Exactly. For all of the wailing and gnashing of teeth around replacing X windows with Wayland, no one has stepped up to maintain X.org since Red Hat stopped funding its development. Old code isn't bad because its old, its bad because engineers decided it wasn't worth the minimal effort required to accept and release security fixes.
Accepting security fixes isn't sufficient to keep software secure.
In the past few years X.org had some major ancient holes discovered. If the authors of the fixes hadn't bothered writing the fixes, I doubt many other people would have stepped up.
I mean, agreed! But in my mind X windows itself is a major security hole: every application can snoop on keyboard and mouse input of every other application. Beyond simple bug fixes, Wayland is the next step in fixing the more fundamental issues with X.org's architecture.
Exactly? Their comment doesn't follow at all. cirno asks why continued development is necessary. That isn't addressed at all by telling them to volunteer. They're asking why anyone at all needs to do that. The point being that cairo should be very mature and stable by now.
We like to talk about software as architecture. You design a thing. You build a thing. It is built.
Except, real architecture doesn't work that way, and it turns out metaphoric architecture doesn't either.

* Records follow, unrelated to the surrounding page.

Learned estimates of DFT results for real and hypothetical materials:

ML-r2SCAN gives tetragonal B8H32MgNi3 [P4/m] (remark: without LO-TO splitting) a top optical phonon of 2772 cm-1.
ML-r2SCAN gives Sr2EuRuO6 [P21/c] (remark: without LO-TO splitting) a top optical phonon of 707 cm-1.
ML-r2SCANh gives triclinic AsCo2F8NTa2 [P-1] (remark: without LO-TO splitting) a top optical phonon of 847 cm-1.
ML-r2SCAN+U predicts that K2CoSi4O10 [P-1] (remark: without LO-TO splitting) has a top optical phonon of 1155 cm-1.
ML-r2SCAN predicts that cubic AlIrV [F-43m] (remark: without LO-TO splitting) has a top optical phonon of 325 cm-1.
ML-r2SCAN+rVV10 gives monoclinic BBaBiSe4 [C2/m] (remark: without LO-TO splitting) a top optical phonon of 804 cm-1.
ML-r2SCAN+rVV10 gives monoclinic OS3Zr2 [C2/m] (remark: without LO-TO splitting) a top optical phonon of 534 cm-1.
ML-r2SCAN predicts that rhombohedral silicon oxide phosphate [R-3] (remark: without LO-TO splitting) has a top optical phonon of 1312 cm-1.
ML-r2SCAN gives triclinic Ba3O6P2 [P-1] (remark: without LO-TO splitting) a top optical phonon of 952 cm-1.
ML-r2SCAN+rVV10 predicts that orthorhombic Au2PaS4Si [C222_1] (remark: without LO-TO splitting) has a top optical phonon of 516 cm-1.
ML-r2SCANh predicts that RbZr6(CN2)2Br21 [C2/m] (remark: without LO-TO splitting) has a top optical phonon of 1885 cm-1.
ML-r2SCAN gives rhombohedral CdN2Ti3 [R-3m] (remark: without LO-TO splitting) a top optical phonon of 611 cm-1.
ML-r2SCAN+rVV10 gives tetragonal K2Nb3Se6 [P4/nmm] (remark: without LO-TO splitting) a top optical phonon of 292 cm-1.
ML-r2SCAN+U predicts that spiroffite-type Co2O8Te3 (remark: without LO-TO splitting) has a top optical phonon of 758 cm-1.
ML-r2SCAN predicts that Rb6Mg3Ga4Ge3Te18 [P-1] (remark: without LO-TO splitting) has a top optical phonon of 289 cm-1.
ML-r2SCAN gives orthorhombic C2Hf9Ru6Si9Th [Cmcm] (remark: without LO-TO splitting) a top optical phonon of 644 cm-1.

If you walk down the street long enough you will eventually see a house that is unmaintained. It wasn't broken to begin with, and no one broke it outright, but over time the paint (and shingles) have peeled, rot has set in, and now the foundation is cracked and the frame is starting to sag.
Even maintenance isn't always safe. Sometimes you're up on the cathedral, fixing the roof, someone flicks a cigarette butt the wrong way and it doesn't matter how well it was architected 800 years ago, it's on fire now.
We thought our digital creations were free from the decay or physical ones are subject to, but it turns out we were wrong, because even if the bits themselves don't actually rot, the digital environment they are living in constantly changes, and it amounts to the same thing.